Several measures of cognitive functioning:

1. Test of reading comprehension and retention
2. Memory for names and faces
3. Ratings provided by family members

## Usage

• MANOVA is appropriate when we have several DVs which all measure different aspects of some cohesive theme, e.g., several different types of academic achievement (e.g., Maths, English, Science).
• MANOVA works well in situations where there are moderate correlations between DVs. For very high or very low correlation in DVs, it is not suitable: if DVs are too correlated, there isn’t enough variance left over after the first DV is fit, and if DVs are uncorrelated, the multivariate test will lack power (so why sacrifice degrees of freedom?)
• Alternatively, consider use a series of univariate ANOVAs (one for each DV) or possibly Mixed ANOVA.
• "Because of the increase in complexity and ambiguity of results with MANOVA, one of the best overall recommendations is: Avoid it if you can." (Tabachnick & Fidell, 1983, p.230). In other words - be sure it is really the best approach to use.
• Covariates can also be included → MANCOVA

## How does it work?

Simple explanation
• The MANOVA procedure creates a new DV which is a linear combination of the multiple DVs. This particular combination of DVs is chosen to maximise the difference between the IV groups.
• The MANOVA procedure then assesses whether this new DV differs significantly between the IV groups.
More complex explanation

MANOVA combines concepts from factorial ANOVA and discriminant analysis:

• It examines the effect of several independent variables (main effects and interaction effects), as does univariate ANOVA
• These IV effects are examined on several DVs that are combined to form one or more linear composites, as in discriminant analysis.
• Factor A main effect - evaluated by combining the original DVs to form one or more orthogonal discriminant functions (roots) which provide the greatest possible separation of the groups representing the levels of Factor A.

**What you will do**
Use the text on MANOVA to answer these questions.
1. Who provides the ratings listed among the measures of cognitive functioning?
2. What level of correlation between DVs does MANOVA work well with?
3. From which two areas does MANOVA combine concepts?

**Dataset excerpts**

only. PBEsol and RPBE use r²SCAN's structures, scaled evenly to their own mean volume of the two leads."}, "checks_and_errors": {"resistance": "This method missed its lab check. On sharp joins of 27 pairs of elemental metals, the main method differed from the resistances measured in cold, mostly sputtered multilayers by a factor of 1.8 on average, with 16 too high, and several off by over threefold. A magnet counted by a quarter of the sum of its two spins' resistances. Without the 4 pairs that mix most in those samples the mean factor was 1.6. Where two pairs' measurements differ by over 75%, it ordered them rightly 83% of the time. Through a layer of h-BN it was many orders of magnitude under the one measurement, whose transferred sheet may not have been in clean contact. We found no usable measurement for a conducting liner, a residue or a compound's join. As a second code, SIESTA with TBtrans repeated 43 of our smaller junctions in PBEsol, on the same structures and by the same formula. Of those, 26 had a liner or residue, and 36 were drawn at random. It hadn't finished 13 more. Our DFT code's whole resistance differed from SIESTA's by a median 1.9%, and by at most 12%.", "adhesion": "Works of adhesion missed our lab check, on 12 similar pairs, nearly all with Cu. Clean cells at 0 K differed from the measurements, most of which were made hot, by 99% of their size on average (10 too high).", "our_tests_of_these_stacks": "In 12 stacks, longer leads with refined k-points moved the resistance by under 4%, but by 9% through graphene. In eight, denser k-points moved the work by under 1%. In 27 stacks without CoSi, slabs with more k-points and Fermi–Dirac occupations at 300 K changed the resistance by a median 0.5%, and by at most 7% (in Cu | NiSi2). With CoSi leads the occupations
---
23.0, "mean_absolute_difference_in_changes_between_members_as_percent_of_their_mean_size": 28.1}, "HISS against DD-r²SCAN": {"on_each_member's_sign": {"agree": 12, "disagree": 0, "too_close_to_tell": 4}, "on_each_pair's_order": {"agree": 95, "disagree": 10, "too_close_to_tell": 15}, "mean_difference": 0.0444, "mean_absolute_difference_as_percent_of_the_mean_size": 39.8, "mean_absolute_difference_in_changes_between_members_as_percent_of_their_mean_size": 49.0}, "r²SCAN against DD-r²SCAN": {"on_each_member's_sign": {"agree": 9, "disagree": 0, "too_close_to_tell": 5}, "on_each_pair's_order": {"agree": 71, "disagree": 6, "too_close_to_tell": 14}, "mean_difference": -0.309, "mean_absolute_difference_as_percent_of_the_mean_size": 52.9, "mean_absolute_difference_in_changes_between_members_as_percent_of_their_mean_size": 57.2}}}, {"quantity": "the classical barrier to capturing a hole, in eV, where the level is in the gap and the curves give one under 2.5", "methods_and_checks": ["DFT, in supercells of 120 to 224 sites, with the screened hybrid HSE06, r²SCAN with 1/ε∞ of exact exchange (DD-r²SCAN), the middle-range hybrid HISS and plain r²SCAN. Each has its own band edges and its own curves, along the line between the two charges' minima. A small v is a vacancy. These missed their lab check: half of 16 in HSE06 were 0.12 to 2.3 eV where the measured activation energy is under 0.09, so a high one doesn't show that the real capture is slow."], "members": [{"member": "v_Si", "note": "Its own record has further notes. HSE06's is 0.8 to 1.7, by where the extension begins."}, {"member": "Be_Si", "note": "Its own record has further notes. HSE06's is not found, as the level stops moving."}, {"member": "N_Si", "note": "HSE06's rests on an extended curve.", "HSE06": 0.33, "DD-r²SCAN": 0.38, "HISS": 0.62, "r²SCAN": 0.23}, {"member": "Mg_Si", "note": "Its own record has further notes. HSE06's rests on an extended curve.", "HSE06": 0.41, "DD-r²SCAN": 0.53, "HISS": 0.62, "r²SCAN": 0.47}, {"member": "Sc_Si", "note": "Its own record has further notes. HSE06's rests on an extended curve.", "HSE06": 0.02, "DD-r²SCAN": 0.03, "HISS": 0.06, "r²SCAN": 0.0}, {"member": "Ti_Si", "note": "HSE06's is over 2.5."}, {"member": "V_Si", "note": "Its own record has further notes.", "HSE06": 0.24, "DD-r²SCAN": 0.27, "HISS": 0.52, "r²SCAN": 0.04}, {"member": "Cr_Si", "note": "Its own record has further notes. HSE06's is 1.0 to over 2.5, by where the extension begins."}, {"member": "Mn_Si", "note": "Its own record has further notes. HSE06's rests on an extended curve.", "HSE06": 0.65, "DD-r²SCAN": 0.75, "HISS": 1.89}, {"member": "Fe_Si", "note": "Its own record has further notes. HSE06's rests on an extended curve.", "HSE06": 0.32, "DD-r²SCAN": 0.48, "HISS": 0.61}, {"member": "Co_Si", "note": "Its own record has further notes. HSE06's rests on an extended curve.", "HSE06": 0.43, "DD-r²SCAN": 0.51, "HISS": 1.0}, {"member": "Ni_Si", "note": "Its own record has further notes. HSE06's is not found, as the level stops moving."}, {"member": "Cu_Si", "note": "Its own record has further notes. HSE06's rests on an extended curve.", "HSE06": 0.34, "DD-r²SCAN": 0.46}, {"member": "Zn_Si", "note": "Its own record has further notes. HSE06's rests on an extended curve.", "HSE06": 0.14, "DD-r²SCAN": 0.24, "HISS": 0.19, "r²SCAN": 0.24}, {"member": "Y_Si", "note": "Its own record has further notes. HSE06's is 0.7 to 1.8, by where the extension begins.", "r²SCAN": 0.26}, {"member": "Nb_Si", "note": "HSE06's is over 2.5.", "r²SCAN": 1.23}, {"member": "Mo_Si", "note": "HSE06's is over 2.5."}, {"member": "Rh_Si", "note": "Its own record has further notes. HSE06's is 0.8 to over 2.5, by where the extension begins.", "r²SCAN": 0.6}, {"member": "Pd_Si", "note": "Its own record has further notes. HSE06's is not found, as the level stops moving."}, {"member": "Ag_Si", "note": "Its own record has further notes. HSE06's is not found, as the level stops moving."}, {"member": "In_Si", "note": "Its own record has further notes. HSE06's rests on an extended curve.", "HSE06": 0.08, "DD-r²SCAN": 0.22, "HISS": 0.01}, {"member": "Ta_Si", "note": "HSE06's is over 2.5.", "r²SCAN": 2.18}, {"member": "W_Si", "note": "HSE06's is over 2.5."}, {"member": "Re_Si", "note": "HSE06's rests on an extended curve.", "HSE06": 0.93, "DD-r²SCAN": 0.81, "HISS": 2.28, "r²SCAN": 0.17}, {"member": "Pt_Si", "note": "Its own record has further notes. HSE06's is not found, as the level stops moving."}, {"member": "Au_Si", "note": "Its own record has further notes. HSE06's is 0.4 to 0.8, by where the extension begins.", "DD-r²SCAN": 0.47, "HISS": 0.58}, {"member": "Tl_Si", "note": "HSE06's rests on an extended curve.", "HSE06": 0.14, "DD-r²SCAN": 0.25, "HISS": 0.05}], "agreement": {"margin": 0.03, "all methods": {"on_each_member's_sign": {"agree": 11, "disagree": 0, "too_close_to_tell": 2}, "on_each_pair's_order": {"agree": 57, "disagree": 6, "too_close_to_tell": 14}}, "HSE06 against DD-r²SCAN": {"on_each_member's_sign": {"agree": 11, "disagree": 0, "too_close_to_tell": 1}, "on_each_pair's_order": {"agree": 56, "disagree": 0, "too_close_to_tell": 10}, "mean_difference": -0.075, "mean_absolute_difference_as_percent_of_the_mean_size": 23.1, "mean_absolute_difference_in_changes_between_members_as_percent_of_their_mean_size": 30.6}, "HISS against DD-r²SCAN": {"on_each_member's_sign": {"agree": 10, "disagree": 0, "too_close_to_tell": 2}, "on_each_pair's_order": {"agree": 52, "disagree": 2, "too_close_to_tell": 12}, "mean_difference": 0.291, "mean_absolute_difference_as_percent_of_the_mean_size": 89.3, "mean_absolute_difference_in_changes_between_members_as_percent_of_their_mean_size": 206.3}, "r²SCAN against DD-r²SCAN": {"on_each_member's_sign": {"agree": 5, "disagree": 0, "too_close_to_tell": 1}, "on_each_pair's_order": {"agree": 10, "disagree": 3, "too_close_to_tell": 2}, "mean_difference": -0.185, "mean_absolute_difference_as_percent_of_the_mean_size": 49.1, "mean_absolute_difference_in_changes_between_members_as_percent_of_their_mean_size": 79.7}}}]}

**Written solution**
1. Family members provide the ratings.
2. It works well with moderate correlations between DVs.
3. It combines concepts from factorial ANOVA and discriminant analysis.